In its simplest form, an SBOM needs to convey a set of basic metadata about the software it describes. These baseline data fields are frequently referred to as the “Minimum Elements” of an SBOM. (Organizations that sell into federal government agencies or are otherwise regulated by certain federal government agencies are required to produce SBOMs that include these elements. Other organizations may not be bound by the same requirements, but it’s still a best practice and industry standard to do so.)
The minimum data fields are as follows:
The reality is that unless you are concerned with the regulatory compliance of your SBOM such as government procurement or FDA requirements, you can still derive value from even a partial SBOM. It’s also noteworthy that these seven fields can be expanded on with additional references, cryptographic hashes and other information useful for supply chain use cases. The minimum elements are just a starting point.

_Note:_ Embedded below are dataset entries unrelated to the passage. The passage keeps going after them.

Relaxed surfaces of C (R-3m)

Miller indices refer to the conventional cell with roughly a = 9.2 Å, c = 24.6 Å. A slab's termination, or an adsorbate's site, needn't be the most stable one. Unless it was free, the lattice is the bulk crystal's, which may come from another functional.

A (01-15) slab (C300), relaxed in r2SCAN+rVV10 with the first 120 atoms held:
300
Lattice="9.1191 0 0 4.5596 15.5063 0 0 0 36.3004" pbc="T T F"
C 8.416 11.846 14.283
C 9.823 11.846 14.283
C 6.029 13.482 14.426
C 12.209 13.482 14.426
C 5.346 14.817 14.603
C 12.892 14.817 14.603
C 1.958 2.02 14.705
C 7.161 2.02 14.705
C 3.158 2.865 14.794
C 5.961 2.865 14.794
C 3.836 7.99 14.86
C 5.283 7.99 14.86
C 3.38 9.327 14.968
C 5.739 9.327 14.968
C 4.56 10.2 15.039
C 3.14 6.966 15.497
C 5.98 6.966 15.497
C 6.889 9.603 15.68
C 11.349 9.603 15.68
C 7.877 12.067 15.665
C 10.361 12.067 15.665
C 6.588 12.991 15.74
C 11.65 12.991 15.74
C 4.56 11.321 15.772
C 6.086 15.334 15.801
C 12.153 15.334 15.801
C 1.978 1.13 15.874
C 7.141 1.13 15.874
C 3.863 2.494 15.965
C 5.256 2.494 15.965
C 3.863 5.902 16.16
C 5.256 5.902 16.16
C 7.141 7.266 16.251
C 11.097 7.266 16.251
C 7.593 8.568 16.324
C 10.645 8.568 16.324
C 7.091 10.911 16.385
C 11.148 10.911 16.385
C 9.119 12.581 16.353
C 6.789 14.3 16.445
C 11.449 14.3 16.445
C 5.801 11.835 16.461
C 12.437 11.835 16.461
C 3.14 1.43 16.628
C 5.98 1.43 16.628
C 9.119 13.702 17.087
C 7.939 14.576 17.158
C 10.299 14.576 17.158
C 3.836 0.406 17.265
C 5.283 0.406 17.265
C 3.158 5.531 17.331
C 5.961 5.531 17.331
C 1.958 6.376 17.42
C 7.161 6.376 17.42
C 8.333 9.085 17.522
C 9.906 9.085 17.522
C 7.649 10.42 17.699
C 10.589 10.42 17.699
C 3.856 12.056 17.843
C 5.263 12.056 17.843
C 3.856 5.143 18.457
C 5.263 5.143 18.457
C 7.649 6.779 18.601
C 10.589 6.779 18.601
C 8.333 8.114 18.778
C 9.906 8.114 18.778
C 7.161 10.823 18.88
C 11.078 10.823 18.88
C 0.724 1.286 19.035
C 8.395 1.286 19.035
C 5.961 11.668 18.969
C 12.277 11.668 18.969
C 1.18 2.623 19.143
C 7.939 2.623 19.143
C 9.119 3.496 19.214
C 1.42 0.262 19.672
C 7.699 0.262 19.672
C 3.318 5.364 19.84
C 5.801 5.364 19.84
C 2.33 2.899 19.855
C 6.789 2.899 19.855
C 9.119 4.618 19.947
C 2.028 6.288 19.915
C 7.091 6.288 19.915
C 7.593 8.63 19.976
C 10.645 8.63 19.976
C 7.141 9.933 20.049
C 11.097 9.933 20.049
C 3.863 11.297 20.14
C 5.256 11.297 20.14
C 5.256 14.705 20.335
C 12.982 14.705 20.335
C 2.582 0.562 20.426
C 6.538 0.562 20.426
C 3.033 1.865 20.499
C 6.086 1.865 20.499
C 4.56 5.878 20.528
C 2.531 4.207 20.56
C 6.588 4.207 20.56
C 7.877 5.131 20.636
C 10.361 5.131 20.636
C 6.889 7.596 20.62
C 11.349 7.596 20.62
C 3.14 10.233 20.803
C 5.98 10.233 20.803
C 4.56 6.999 21.262
C 3.38 7.872 21.333
C 5.739 7.872 21.333
C 3.836 9.209 21.44
C 5.283 9.209 21.44
C 5.961 14.334 21.506
C 12.277 14.334 21.506
C 7.161 15.178 21.595
C 11.078 15.178 21.595
C 3.773 2.382 21.697
C 5.346 2.382 21.697
C 3.09 3.716 21.874
C 6.029 3.716 21.874
C 8.416 5.352 22.018
C 9.823 5.352 22.018
C 8.394 5.866 6.431
C 9.844 5.866 6.431
C 7.951 7.222 6.541
C 10.288 7.222 6.541
C 9.119 8.067 6.622
C 7.697 4.868 7.108
C 10.541 4.868 7.108
C 2.301 7.513 7.311
C 6.818 7.513 7.311
C 9.119 9.181 7.455
C 8.419 3.815 7.786
C 9.82 3.815 7.786
C 2.594 5.181 7.874
C 6.525 5.181 7.874
C 3.051 6.48 7.943
C 6.068 6.48 7.943
C 6.821 8.667 8.183
C 11.417 8.667 8.183
C 7.952 9.489 8.248
C 10.287 9.489 8.248
C 1.407 3.452 8.963
C 7.712 3.452 8.963
C 2.602 4.302 9.054
C 6.517 4.302 9.054
C 3.766 7.018 9.16
C 5.353 7.018 9.16
C 3.051 8.343 9.354
C 6.068 8.343 9.354
C 8.397 9.976 9.522
C 9.842 9.976 9.522
C 8.414 3.064 10.092
C 9.824 3.064 10.092
C 3.084 4.71 10.244
C 6.035 4.71 10.244
C 3.765 6.045 10.426
C 5.354 6.045 10.426
C 2.599 8.775 10.581
C 6.52 8.775 10.581
C 7.697 9.604 10.671
C 10.541 9.604 10.671
C 8.395 14.691 10.665
C 9.844 14.691 10.665
C 3.38 0.525 10.773
C 5.739 0.525 10.773
C 4.56 1.399 10.848
C 7.696 13.663 11.306
C 10.542 13.663 11.306
C 2.229 0.802 11.493
C 6.89 0.802 11.493
C 1.239 3.281 11.477
C 7.88 3.281 11.477
C 4.56 2.525 11.588
C 2.529 4.211 11.558
C 6.591 4.211 11.558
C 3.029 6.561 11.633
C 6.09 6.561 11.633
C 2.59 7.872 11.738
C 6.529 7.872 11.738
C 8.424 9.228 11.857
C 9.814 9.228 11.857
C 8.421 12.603 11.975
C 9.817 12.603 11.975
C 6.533 13.963 12.064
C 11.705 13.963 12.064
C 6.086 15.272 12.139
C 12.153 15.272 12.139
C 2.028 2.111 12.201
C 7.091 2.111 12.201
C 9.119 3.791 12.17
C 3.32 3.04 12.28
C 5.799 3.04 12.28
C 2.326 5.515 12.273
C 6.793 5.515 12.273
C 7.696 8.162 12.507
C 10.542 8.162 12.507
C 9.119 4.91 12.919
C 7.94 5.782 12.999
C 10.298 5.782 12.999
C 8.397 7.124 13.125
C 9.842 7.124 13.125
C 7.715 12.233 13.15
C 10.523 12.233 13.15
C 6.518 13.078 13.237
C 11.721 13.078 13.237
C 0.791 0.283 13.339
C 8.328 0.283 13.339
C 1.469 1.619 13.516
C 7.65 1.619 13.516
C 3.856 3.258 13.664
C 5.264 3.258 13.664
C 5.264 13.94 22.636
C 12.975 13.94 22.636
C 3.09 0.073 22.784
C 6.029 0.073 22.784
C 3.768 1.409 22.961
C 5.351 1.409 22.961
C 2.602 4.121 23.063
C 6.518 4.121 23.063
C 7.715 4.966 23.151
C 10.523 4.966 23.151
C 8.397 10.075 23.176
C 9.842 10.075 23.176
C 7.94 11.417 23.302
C 10.298 11.417 23.302
C 9.119 12.289 23.382
C 7.696 9.037 23.793
C 10.542 9.037 23.793
C 6.793 11.684 24.027
C 11.445 11.684 24.027
C 5.799 14.159 24.021
C 12.439 14.159 24.021
C 9.119 13.407 24.13
C 7.091 15.088 24.099
C 11.147 15.088 24.099
C 3.034 1.927 24.161
C 6.086 1.927 24.161
C 2.586 3.236 24.236
C 6.533 3.236 24.236
C 8.421 4.596 24.326
C 9.817 4.596 24.326
C 8.424 7.971 24.443
C 9.814 7.971 24.443
C 6.529 9.327 24.562
C 11.709 9.327 24.562
C 6.09 10.638 24.667
C 12.148 10.638 24.667
C 6.591 12.988 24.743
C 11.648 12.988 24.743
C 4.56 14.673 24.712
C 2.331 0.89 24.807
C 6.788 0.89 24.807
C 7.88 13.917 24.823
C 10.359 13.917 24.823
C 1.423 3.536 24.994
C 7.696 3.536 24.994
C 9.119 0.294 25.452
C 1.18 1.167 25.527
C 7.94 1.167 25.527
C 8.395 2.508 25.636
C 9.844 2.508 25.636
C 7.697 7.595 25.63
C 10.541 7.595 25.63
C 2.599 8.424 25.719
C 6.52 8.424 25.719
C 3.765 11.154 25.874
C 5.354 11.154 25.874
C 6.035 12.489 26.056
C 12.204 12.489 26.056
C 8.414 14.135 26.209
C 9.824 14.135 26.209
C 8.397 7.223 26.778
C 9.842 7.223 26.778
C 3.051 8.856 26.947
C 6.068 8.856 26.947
C 3.766 10.181 27.14
C 5.353 10.181 27.14
C 6.517 12.897 27.246
C 11.721 12.897 27.246
C 7.712 13.747 27.338
C 10.526 13.747 27.338
C 7.952 7.71 28.053
C 10.287 7.71 28.053
C 6.821 8.532 28.117
C 11.417 8.532 28.117
C 6.068 10.719 28.357
C 12.17 10.719 28.357
C 6.525 12.018 28.427
C 11.714 12.018 28.427
C 8.419 13.384 28.515
C 9.82 13.384 28.515
C 9.119 8.018 28.845
C 6.818 9.686 28.989
C 11.42 9.686 28.989
C 7.697 12.331 29.193
C 10.541 12.331 29.193
C 9.119 9.131 29.678
C 7.951 9.977 29.759
C 10.288 9.977 29.759
C 8.394 11.333 29.87
C 9.844 11.333 29.87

But does it matter whether you use SPDX, CycloneDX, or another specification? We will get to that in just a few moments, but let’s first explore what these specifications are.
SPDX
SPDX, or Software Package Data Exchange, is an open standard for communicating licensing and SBOM minimum elements as described above. It’s the only specification that is recognized as an ISO standard in the form of ISO/IEC 5962:2021, which describes the state of SPDX in version 2.2.1. As such, SPDX is the only SBOM specification that has undergone this rigorous standards development process, but it’s also important to note that this space is evolving rapidly, far more quickly than standards development can keep pace with.
SPDX is also the oldest of these SBOM formats, and in its early days, it was largely intended for open source licensing use cases. In fact, SPDX has been around since at least 2011, far longer than many have been talking about SBOM for cybersecurity.
The latest published version is 3.0, which was released in April 2024. SPDX 3.0 makes major breaking changes to the data specification to dramatically improve the state of the industry, including such concepts as profiles across Licensing, Security, Build, Usage, AI, and Dataset use cases, along with more flexibility in relationship modeling, additional simplicity, and promotion of PURL (Package URL), which will help improve SBOM accuracy and data quality by standardizing component naming).
So, who uses SPDX? Well, lots of people do! In fact, even CycloneDX uses SPDX for software licensing; but the licensing definitions and identifiers come from SPDX. This is what SPDX was purpose-built for.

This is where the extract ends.